With a population estimated at 3.6 million people by World Population Review, Dakar and its outskirts are dominated by private transport operators, despite investments for the Regional Express Train (TER), the Bus Rapid Transit (BRT), and the expansion of the public operator Dakar Dem Dikk's bus fleet. According to the Executive Council for Sustainable Urban Transport (CETUD), mobility needs in the Dakar agglomeration reach nearly 7 million daily trips, exerting constant pressure on the urban transport system.

By introducing new hybrid vehicles within a strict contractual framework, the program aims to break with the practices of informal transport, characterized by vehicle aging, operations outside official financial circuits, and low service standardization. For the FDTT, the goal is to create a new generation of transporters capable of integrating fully into the formal sector while strengthening their economic competitiveness and access to finance.

This approach is part of the broader modernization drive undertaken by the state. Faced with a vehicle fleet dominated by imported used cars, the National Mobility Strategy 2025-2029 advocates for the gradual renewal of fleets to improve safety, service quality and environmental performance.

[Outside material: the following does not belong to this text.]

per atom. A compound could do the same."], "values": {"formation energy": -0.733}, "minus_measured": {"formation energy": 0.034}, "volume_above_measured_percent": -1.8, "magnetic_order": "none"}, {"method": "SCAN", "program": "VASP 6.6.1", "values": {"formation energy": -0.789}, "minus_measured": {"formation energy": -0.022}, "volume_above_measured_percent": -1.8, "magnetic_order": "none", "notes_on_the_results": {"notes": ["Its formation energy is from ω-Ti (space group P6/mmm, ferrimagnetic in SCAN, unlike the real metal; SCAN puts this form 27 meV per atom lower than hcp Ti) and Si (space group Fd-3m)."]}}], "hybrid functionals": [{"method": "B3LYP", "program": "our DFT code", "values": {}, "minus_measured": {}, "volume_above_measured_percent": -0.1, "magnetic_order": "none", "vCPU_hours": 7.0, "longest_run": "Our DFT code, B3LYP single point (16 atoms, 80 k-points, spin-polarised): 13 min on 16 vCPUs (Intel Xeon)"}, {"method": "HSE06", "program": "our DFT code", "values": {"formation energy": -0.826}, "minus_measured": {"formation energy": -0.059}, "volume_above_measured_percent": -2.7, "magnetic_order": "none", "vCPU_hours": 4.6, "longest_run": "Our DFT code, HSE06 relaxation (16 atoms, 80 k-points, 4 steps): 7.0 min on 16 vCPUs (Intel Xeon)", "notes_on_the_results": {"notes": ["Its formation energy is from ω-Ti (space group P6/mmm, ferrimagnetic in the lowest state that our search found in HSE06, unlike the real metal; HSE06 puts this form 38 meV per atom lower than hcp Ti) and Si (space group Fd-3m)."]}}, {"method": "HSE06", "program": "VASP 6.6.1", "values": {"formation energy": -0.823}, "minus_measured": {"formation energy": -0.056}, "volume_above_measured_percent": -2.4, "magnetic_order": "ferromagnetic", "notes_on_the_results": {"notes": ["Its formation energy is from ω-Ti (space group P6/mmm, antiferromagnetic in the lowest state that our search found in HSE06, unlike the real metal; HSE06 puts this form 54 meV per atom lower than hcp Ti) and Si (space group Fd-3m)."]}}, {"method": "HSE06+D3", "program": "our DFT code", "values": {"formation energy": -0.923}, "minus_measured": {"formation energy": -0.156}, "volume_above_measured_percent": -7.7, "magnetic_order": "none", "vCPU_hours": 4.0, "longest_run": "Our DFT code, HSE06+D3 relaxation (16 atoms, 80 k-points, 6 steps): 4.4 min on 16 vCPUs (AMD EPYC)", "notes_on_the_results": {"notes": ["Its formation energy is from ω-Ti (space group P6/mmm, ferrimagnetic in the lowest state that our search found in HSE06+D3, unlike the real metal; HSE06+D3 puts this form 37 meV per atom lower than hcp Ti) and Si (space group Fd-3m)."]}}, {"method": "HSEsol", "program": "our DFT code", "values": {"formation energy": -0.873}, "minus_measured": {"formation energy": -0.106}, "volume_above_measured_percent": -4.7, "magnetic_order": "none", "vCPU_hours": 4.3, "longest_run": "Our DFT code, HSEsol relaxation (16 atoms, 80 k-points, 5 steps): 4.1 min on 16 vCPUs (Intel Xeon)", "notes_on_the_results": {"notes": ["Its formation energy is from ω-Ti (space group P6/mmm, ferrimagnetic in the lowest state that our search found in HSEsol, unlike the real metal; HSEsol puts this form 27 meV per atom lower than hcp Ti) and Si (space group Fd-3m)."]}}, {"method": "PBE0", "program": "our DFT code", "values": {}, "minus_measured": {}, "volume_above_measured_percent": -3.0, "magnetic_order": "none", "vCPU_hours": 5.4, "longest_run": "Our DFT code, PBE0 single point (16 atoms, 80 k-points, spin-polarised): 8.0 min on 16 vCPUs (Intel Xeon)"}], "the RPA": [{"method": "RPA", "program": "VASP 6.6.1", "structure_from": "r²SCAN", "qualified_as": {"formation energy": "from hcp Ti"}, "uncertainty_of_the_calculation": {"formation energy": 0.04, "cohesive energy": 0.38}, "notes": ["The RPA's orbitals, r²SCAN's and not PBEsol's, were chosen here partly because they matched measured energies and volumes slightly better, in tests that may have included this crystal."], "values": {"formation energy": -0.73, "cohesive energy": 5.28}, "minus_measured": {"formation energy": 0.04, "cohesive energy": -0.3}}]}, "without_a_value": [{"methods": ["AFQMC on cohesion, on r²SCAN in our DFT code"], "why": "Our set-up doesn't run it: As it's set up here, AFQMC walks closed shells at one k-point, so it takes only an insulator without moments, and this crystal isn't one."}, {"methods": ["diffusion Monte Carlo on cohesion, on r²SCAN in our DFT code"], "why": "Our set-up doesn't run it: As it's set up here, diffusion Monte Carlo takes only an insulator without moments, and this crystal isn't one."}]}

The BRT, the TER, and the urban and intercity bus renewal programs aim to structure public transport along major arteries. The new taxis will complement this system by providing feeder services, local connections and short-distance travel. This coordination is intended to allow for a better distribution of supply and a rationalization of the urban transport landscape. The choice of hybrid vehicles also aligns with the sector's decarbonization objectives.